▶ _How to complete this task_
Using the text on the `feat_stl()` function, answer these questions.
(a) In the Australian tourism data, what does a peak in Quarter 1 suggest about the region?
(b) Which feature measures the prevalence of spikes in the remainder component?
(c) What kind of regression supplies the coefficient on which `curvature` is based?

▶ _Text segment_
This shows holiday trips to the most popular ski region of Australia.

The `feat_stl()`

function returns several more features other than those discussed above.

`seasonal_peak_year`

indicates the timing of the peaks — which month or quarter contains the largest seasonal component. This tells us something about the nature of the seasonality. In the Australian tourism data, if Quarter 3 is the peak seasonal period, then people are travelling to the region in winter, whereas a peak in Quarter 1 suggests that the region is more popular in summer.`seasonal_trough_year`

indicates the timing of the troughs — which month or quarter contains the smallest seasonal component.`spikiness`

measures the prevalence of spikes in the remainder component \(R_t\) of the STL decomposition. It is the variance of the leave-one-out variances of \(R_t\).`linearity`

measures the linearity of the trend component of the STL decomposition. It is based on the coefficient of a linear regression applied to the trend component.`curvature`

measures the curvature of the trend component of the STL decomposition. It is based on the coefficient from an orthogonal quadratic regression applied to the trend component.`stl_e_acf1`

is the first autocorrelation coefficient of the remainder series.`stl_e_acf10`

is the sum of squares of the first ten autocorrelation coefficients of the remainder series.

▶ _Record excerpts_
Computed values

* largely disordered AgPb on amorphous HfO2 with 4.5 O/nm² between them: DFT (r2SCAN) (remark: a learned potential made the glass) work function of the metal surface exposed by separating the interface 4.606 eV
* Ru (0001)/rutile-type MgF₂ (110): r²SCAN+rVV10 interfacial separation 2.16 Å
* monolayer PtSeS stacked on monolayer WTe₂: HSE06 with r²SCAN's spin-orbit shift (remark: unreliable, as it has next to no gap) calculated band gap of the bottom layer 1.139 eV, calculated band gap of the top layer 2.111 eV
* CoSi2 on Ga2AsSb(110): DFT (r2SCAN) interfacial energy per unit area (γ_int) 1.29 J/m^2
* NiWO₄ (010) (P2/c) covered by Co (10-11) (P6₃/mmc): r²SCAN+rVV10 with HSE06 band edges (remark: this method failed a lab check: a barrier's change between two metals on one substrate) Ec − EF at the interface 0.84 eV, EF − Ev at the interface 3.05 eV
* Pt(001) on TeO2(100) (paratellurite structure): r²SCAN+rVV10 with HSE06 band edges Ec − EF at the interface 2.21 eV
* Ag (111)/MnP-type PtSi (210): r²SCAN+rVV10 ideal work of separation (W_sep) 2.10 J/m^2, work of adhesion (capped at twice the metal surface energy) 2.10 J/m^2, equilibrium contact angle 46 °, interfacial separation 1.96 Å
* interface of GaSb₀.₈₇₅As₀.₁₂₅ with GaSb, pseudomorphic on GaSb(001): HSE06+SOC conduction-band edge of the second layer above that of the first layer 0.162 eV, valence-band edge of the first layer above that of the second layer -0.011 eV, calculated band gap of the first layer 0.438 eV, calculated band gap of the second layer 0.589 eV
* ZnSe (110) (F-43m)/InP (110) (F-43m) interface: r²SCAN+rVV10 with dielectric-dependent hybrid r²SCAN band edges valence-band edge of the film above that of the substrate -0.62 eV
* NbAs (101) (I4₁md)/TaSe₃ (10-1) (P2₁/m) junction: r²SCAN+rVV10 separation work 1.44 J/m^2, smallest cross-interface atomic separation 2.56 Å, Φ(film) − Φ(substrate) -0.77 eV
* PbZrO₃ (100) (Pbam)/RbCl (110) (Fm-3m) junction: r²SCAN+rVV10 separation work 0.50 J/m^2, smallest cross-interface atomic separation 2.67 Å, interface dipole barrier -0.12 eV
* AgAl/Al₂O₃ interface: r²SCAN with HSE06 band edges (remark: a learned potential made the glass; doubtful) EF − Ev at the interface 4.629 eV
* VPd₂–β-Ga₂O₃ (001) interface: r²SCAN with HSE06 band edges (remark: this method failed its lab check) Ec − EF at the interface 0.49 eV, EF − Ev at the interface 3.70 eV
* TiAl₃ (101) (I4/mmm)/Fe (110) (Im-3m) junction: r²SCAN+rVV10 separation work 4.11 J/m^2, smallest cross-interface atomic separation 2.38 Å, Φ(film) − Φ(substrate) -0.54 eV
* amorphous Ta0.6P0.4O2.5 on Si: DFT (r2SCAN) (remark: a learned potential made the glass; this method failed its lab check) volumetric mass density of the gate dielectric 4.728 g cm⁻³, insulator's high-frequency relative permittivity ε∞ 3.020
* Ag(111) on TiSi(210) (FeB structure): r²SCAN+rVV10 ideal work of separation (W_sep) 1.95 J/m^2, work of adhesion (capped at twice the metal surface energy) 1.95 J/m^2, equilibrium contact angle 55 °, interfacial separation 2.04 Å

First-principles data

| Formula | Symmetry | Functional | Calculated density [g/cc] | Mean nearest-neighbour (NN) spacing [Å] | a-axis length [Å] | Lattice parameter b [Å] | Unit-cell edge length c [Å] | Mean nearest-neighbour (NN) distance of gold for a coordination number of 9 [Å] |
|---|---|---|---|---|---|---|---|---|
| LaAg3Au | Imm2 | r²SCAN | 10.05 | 2.751 | 4.934 | 6.660 | 6.633 | 2.996 |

Simulation summary

SevenNet-l3i5 (machine-learned potential) gives the point defect Hf_Ca (site 2 of 3) in AuCa₅Si₂ [Fmmm, no. 69] (site fraction 1/20) a substitutional energy of 0.6 eV. PET-MAD-S 1.6 (machine-learned potential) predicts that the point defect Cu_Mg in BaCa₂Mg [P4/mmm, no. 123] (site fraction 1/8) has a substitutional energy of 0.5 eV.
## C6H16N6NiS2 (P-1)
r2SCAN+rVV10 results
average electron effective mass: 2.10 m_e

## CrO6WY (Pna21)
r2SCAN+U results
average electron effective mass: 1.60 m_e

## C10H10Cl2N2O8 (P21/c)
r2SCAN+rVV10 results
average electron effective mass: 4.60 m_e

## AsO6RbSe (P312)
DFT-r2SCAN results
average electron effective mass: 0.67 m_e

## O4SiSr2 (P21/m)
DFT-r2SCAN results
average electron effective mass: 0.48 m_e

## SrCPH6I3 (Pm)
DFT-r2SCAN results
average electron effective mass: 0.56 m_e

## GaNH2 (P3m1)
r2SCAN+rVV10 results
average electron effective mass: 0.31 m_e

## Cs3F8Hg2Na (P-3m1)
DFT-r2SCAN results
average electron effective mass: 0.76 m_e

## K2Nd(NO3)5·2H2O (Fdd2)
DFT-r2SCAN results
average electron effective mass: 20.00 m_e

## CaPS4 (P-1)
r2SCAN+rVV10 results
average electron effective mass: 1.90 m_e

## CeCl8InK2 (P2/m)
r2SCAN+U results
average electron effective mass: 24.00 m_e

## BrISe2 (C2/c)
r2SCAN+rVV10 results
average electron effective mass: 0.25 m_e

DFT results

- Cl-Si(100)(2×1) with one Si-Cl bond on each dimer atom, one impact of a neutral 35 eV Ar atom, incident along the normal, on a line that passes 1.91 Å from Si 1.2 Å below the top and 0.14 Å from Si 2.5 Å below the top, slab at 0 K, depths below the host's highest atom, negative above it: r2SCAN molecular dynamics (remark: one trajectory, not a mean) kinetic energy of the slab (at 548.7 fs) 2.16 eV
- pristine monoclinic HfO2(-111), one impact of a neutral 50 eV Ar atom, incident along the normal, aimed at a point 0.1 Å from the highest Hf atom, on a line that passes 1.69 Å from O at the top and 0.10 Å from Hf 0.9 Å below the top, slab at 0 K, depths below the host's highest atom, negative above it: r2SCAN molecular dynamics (remark: the pseudopotentials make the closest collision's repulsion too high; one trajectory, not a mean) kinetic energy of the slab (at 26.8 fs) 22.41 eV, kinetic energy of the slab (at 33.8 fs) 24.97 eV, kinetic energy of the slab (at 40.2 fs) 22.74 eV, kinetic energy of the slab (at 46.5 fs) 20.69 eV, kinetic energy of the slab (at 89 fs) 10.96 eV, kinetic energy of the slab (at 507.9 fs) 9.45 eV
- clean W(100) surface, one impact of a neutral 15 eV He atom, normally incident, aimed 1.18 Å from one top-layer W atom and 1.79 Å from another, substrate temperature 0 K, depths relative to the highest substrate atom, negative above it: r2SCAN molecular dynamics (remark: one trajectory, not a mean) kinetic energy of the slab (at 95.6 fs) 0.44 eV
- clean Pt(111) surface, one impact of a neutral 4 eV Xe atom, 45° off-normal incidence, aimed along a line 1.72 Å from one top-layer Pt atom and 1.99 Å from another, substrate temperature 0 K, depths relative to the highest substrate atom, negative above it: r2SCAN molecular dynamics (remark: one trajectory, not a mean) kinetic energy of the slab (at 1.3 fs) 0.00 eV, kinetic energy of the slab (at 27.2 fs) 0.00 eV, kinetic energy of the slab (at 53.7 fs) 0.00 eV, kinetic energy of the slab (at 80.2 fs) 0.00 eV, kinetic energy of the slab (at 107.3 fs) 0.01 eV, kinetic energy of the slab (at 136.7 fs) 0.27 eV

Simulation summary

Q: What does ωB97M-V/SMD//B3LYP-D4 with no outer waters give for aqueous [Ga(OH)3(H2O)2] (trigonal bipyramidal, singlet)?
A: The partial charge on Ga from IAO population analysis is 1.33 e, the IAO charge per coordinated OH group (avg.) is -0.57 e, the mean net charge per inner-sphere water molecule in the intrinsic atomic orbital basis is 0.19 e and the maximum hydrogen IAO charge is 0.437 e.

Task: estimate the ωB97M-V/SMD//B3LYP-D4 with no outer waters result for aqueous [Ga(NH2OH)(H2O)5]³⁺ (octahedral, singlet, ligand bound by 1 O on N, protonated at amine N; ligand, in any protonation state: hydroxylamine).
Answer: partial charge on Ga from IAO population analysis 1.40 e, IAO fragment charge of the NH2OH ligand 0.35 e, mean net charge per inner-sphere water molecule in the intrinsic atomic orbital basis 0.25 e and maximum hydrogen IAO charge 0.457 e

Q: What does ωB97M-V/SMD//B3LYP-D4 with no outer waters give for the aqueous [Ga(N2H5)(OH)(H2O)4]³⁺ ion (octahedral, singlet, ligand bound by 1 amine N, protonated at amine N; ligand, in any protonation state: hydrazine)?
A: The partial charge on Ga from IAO population analysis is 1.37 e, the IAO fragment charge of the N2H5 ligand is 1.16 e, the q_IAO(OH ligand) is -0.50 e, the mean net charge per inner-sphere water molecule in the intrinsic atomic orbital basis is 0.24 e and the maximum hydrogen IAO charge is 0.455 e.

Task: estimate the ωB97M-V/SMD//B3LYP-D4 with no outer waters result for the aqueous [Ga(CH5N)(H2O)5]³⁺ ion (octahedral, singlet, ligand bound by 1 amine N; ligand, in any protonation state: methylamine).
Answer: partial charge on Ga from IAO population analysis 1.40 e, intrinsic atomic orbital charge on the methylamine ligand 0.35 e, mean net charge per inner-sphere water molecule in the intrinsic atomic orbital basis 0.25 e and maximum hydrogen IAO charge 0.457 e

Q: What does ωB97M-V/SMD//B3LYP-D4 with no outer waters give for aqueous-phase [Ga(C2H7NO)(OH)(H2O)3]2+ (octahedral, singlet, ligand bound by 1 alcohol OH and 1 amine N, protonated at coordinated alcohol O; ligand, in any protonation state: ethanolamine)?
A: The partial charge on Ga from IAO population analysis is 1.32 e, the intrinsic atomic orbital charge on the ethanolamine ligand is 0.55 e, the mean net charge per inner-sphere water molecule in the intrinsic atomic orbital basis is 0.23 e, the q_IAO(OH ligand) is -0.55 e and the maximum hydrogen IAO charge is 0.448 e.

Calculated properties

Formula & Space group & Method & ΔE$_{hull}$ [meV atom⁻¹] & Cohesive energy per atom [eV/atom] & ρ [g/cm^3] & Formation energy E$_{f}$ calculated with spin–orbit coupling (SOC) [eV/atom] \\
\hline
SrSb$_{2}$O$_{4}$ & C2/m & r²SCAN+rVV10 & 6 & 4.76 & 5.22 & -2.047 \\
Sr$_{3}$IrO$_{6}$ & P2$_{1}$/c & r2SCAN & 14 & 5.25 & 6.23 & -2.300 \\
Within r2SCAN+D3(BJ), Y3Pt2Ga (P4/mmm) is found to have a volume per atom of 21.4 Å³/atom. Ga5PAs3Sb (Imm2) was studied in PET-OMAD-S (machine-learned potential), where its volume per atom equals 23.2 Å³/atom.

Calculated properties

## CoGa2Ir (space group P4/mmm, #123), Al_Co, 1 in every 8 substituted
r²SCAN results
remark: doubtful
substitution energy: 1.19 eV

## famatinite-type AsCu3Se4, Cl_Se, 1 in every 16 substituted
BEEF-vdW results
remark: doubtful: it includes the strain energy of another functional's geometry
substitution energy: -0.85 eV

## Al3As6GaIn2 (space group P1, #1), Ge_Ga, 1 in every 4 substituted
HSE results
remark: doubtful
substitution energy: 1.82 eV

## CaGa2Mg5 (space group Immm, #71), Si_Ga, 1 in every 6 substituted
r²SCAN results
substitution energy: 0.13 eV

## MgRh4ZnGa2 (space group P4/mmm), Co substituting for Zn, 1 in 4
GGA-PBEsol results
substitution energy: 1.49 eV

## AsCdInS (space group R3m, #160), Cu_Cd, 1 in every 7 substituted
PET-OMat-S (machine-learned potential) results
substitution energy: 1.08 eV

## Ca2GaIn5 (space group I4/mmm, #139), Sn_In (next to 4 Ca, 2 Ga and 6 In), 1 in every 20 substituted
HSE results
substitution energy: -0.03 eV

## BiCs2I6In (space group R-3, #148), Pb_Bi, 1 in every 4 substituted
r2SCAN+rVV10+SOC results
remark: doubtful: it includes the strain energy of another functional's geometry
substitution energy: -0.87 eV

▶ _Solution to the exercise_
(a) That the region is more popular in summer.
(b) `spikiness`
(c) An orthogonal quadratic regression applied to the trend component.